Rains which have "saved crops from failing" in some parts of
eastern Australia did not extend far enough to revive pasture conditions,
undermining hopes for an end to a long-term slide in national wool production.
Rainfall this month in Queensland and northern New South Wales,
where a dearth of moisture had raised concerns for crops entering spring, "boosted
wheat yields and, in some instances, saved crops from failing", Australia &
New Zealand Bank said.
However, the precipitation "did not push south into key wool
producing areas", some of which have received less than half the normal
rainfall expected for August, the bank said.

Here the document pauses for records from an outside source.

| Crystal | Symmetry | Functional | Result |
|---|---|---|---|
| Na2Cm(CO3)(PO4) | P21/m | r2SCAN | net moment 0.00 μB per formula unit |
| Sc5CoIn4 | P4/mmm | r2SCAN | field gradient Vzz (Co) 3.78 ×10²¹ V/m²; field gradient's asymmetry (Co) 0.00; quadrupole coupling size (Co) 38.4 MHz; highest NQR line (Co) 8.23 MHz |
| Ru5TiZr2B2 | #127 | r2SCAN | nearest neighbours (Ru–B) 2.21 Å; nearest neighbours (Ti–Ru) 2.63 Å; nearest neighbours (Zr–B) 2.67 Å |
| AgNdBaS3 | #63 | r2SCAN+rVV10 | hole mass (along a) 0.61 m_e; hole mass (along c) 1.1 m_e; hole mass (along b) 1.2 m_e |
| GaMnCr | #107 | r2SCAN | colour CIELAB (L*) 77; colour CIELAB (a*) -4; colour CIELAB (b*) 5; colour CIELAB (C*) 6 |
| Ga2CuPt4Ni | #123 | r2SCAN | mean Bader charge (Ni) 0.39 e; mean Bader charge (Pt) -0.64 e; mean Bader charge (Cu) 0.38 e; mean Bader charge (Ga) 0.91 e |
| IrNi14Fe | #38 | r2SCAN | volume 10.9 Å³ per atom |
| MnBa2S4 | #62 | r2SCAN+rVV10 | elastic constant (C11) 85.3 GPa; elastic constant (C12) 32.4 GPa; elastic constant (C13) 31.4 GPa; elastic constant (C22) 76.2 GPa; elastic constant (C23) 22.5 GPa; elastic constant (C33) 60.6 GPa |
| Yb5Ge4 | #62 | r2SCAN | electrons per atom (filled shells, Yb 5d) 1.8; band centre from the Fermi level (filled shells, Yb 5d) -2.85 eV; electrons per atom (filled shells, Yb 4f) 13.6; band centre from the Fermi level (filled shells, Yb 4f) -0.71 eV; electrons per atom (filled shells, Ge 4s) 1.2; band centre from the Fermi level (filled shells, Ge 4s) -8.15 eV |
| Ir2MnMo | #123 | r2SCAN | absorption of a small sphere in water (400 to 700 nm) 6.6 μm²/μm³; absorption of a small sphere in water (700 to 1350 nm) 3.0 μm²/μm³ |
| Zn2AgCaF8 | #119 | r2SCAN | electrons per atom (filled shells, Ag 4d) 9.3; band centre from the valence band top (filled shells, Ag 4d) -1.82 eV; electrons per atom (filled shells, Zn 3d) 9.9; band centre from the valence band top (filled shells, Zn 3d) -3.41 eV; electrons per atom (filled shells, F 2p) 5.8; band centre from the valence band top (filled shells, F 2p) -2.49 eV |
| Zn2FrF6 | #162 | r2SCAN | states at Fermi level with spin-orbit coupling 0.53 per eV per atom |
Calculated properties

## tetragonal intermetallic ZrZn2Ga (P4/mmm, no. 123)
DFT-r2SCAN results
net magnetic moment: 0.0 μB per atom

## β-ZnP2
r2SCAN+rVV10 results
net magnetic moment: 0.0 μB per atom

## orthorhombic intermetallic La6CoIn2 (Amm2, no. 38)
DFT-r2SCAN results
net magnetic moment: 0.0 μB per atom

## monoclinic neodymium cobalt germanide (Nd2CoGe2) (C2/m, no. 12)
DFT-PBEsol results
remark: 4f moments left out
net magnetic moment: 0.0 μB per atom

## orthorhombic holmium gallium sulfide (Ho3GaS6) (Cmc21, no. 36)
DFT-r2SCAN results
remark: 4f moments left out
net magnetic moment: 0.0 μB per atom

## tetragonal lead hafnium titanium oxide (Pb2HfTiO6) (I4mm, no. 107)
DFT-r2SCAN results
net magnetic moment: 0.0 μB per atom

## orthorhombic yttrium zirconium nitride (YZr2N2) (Immm, no. 71)
DFT-r2SCAN results
net magnetic moment: 0.0 μB per atom

## rhombohedral Ga3O3N (R-3m, no. 166)
DFT-HSE06 results
net magnetic moment: 0.0 μB per atom

## orthorhombic barium manganese oxide (Ba6Mn5O16) (Cmce, no. 64)
r2SCAN+U results
net magnetic moment: 0.0 μB per atom

## tetragonal barium bismuth oxide (Ba5Bi3O) (I4/mcm, no. 140)
r2SCAN+rVV10 results
net magnetic moment: 0.0 μB per atom

## tetragonal intermetallic Co4Cd (I4/m, no. 87)
DFT-r2SCAN results
net magnetic moment: 1.5 μB per atom

## orthorhombic intermetallic Sr2Pt2Cu (Immm, no. 71)
DFT-r2SCAN results
net magnetic moment: 0.0 μB per atom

This has raised "some small doubts" over pasture condition,
and in turn over the ability of wool production in Australia, the top exporter,
to recover from a record low.
"Rainfall in the next month will be critical for a strong
rebound in national fleece weights in 2014-15," which began last month.
'Headwind for wool'
A rise in fleece weights is crucial if Australia is to
maintain wool output, with the country's sheep flock back in decline, after a rebuild
in numbers in 2010 and 2011.
In 2013-14, the flock shrank by 2.5m head according to ANZ,
Abares, the official commodities bureau, putting the decline at 3.8m head.
The decline "creates a headwind for wool production in
2014-15," ANZ analyst Paul Deane said.
However, improved pasture conditions earlier this year had
created hope for improved fleece weights.
Indeed, weights "should be notably higher" in the
July-to-September quarter, compared with the same period last year, whatever
"What is at risk, should spring pasture growth disappoint,
is the potential for lower fleece weights from sheep shorn in the first half of
2015," Mr Deane said.
The bank has forecast wool production stabilising at 345m
kilogrammes, on a greasy basis, in 2014-15.
Abares foresees output of 330m kilogrammes which, on its
data, represents a fall of 10m kilogrammes.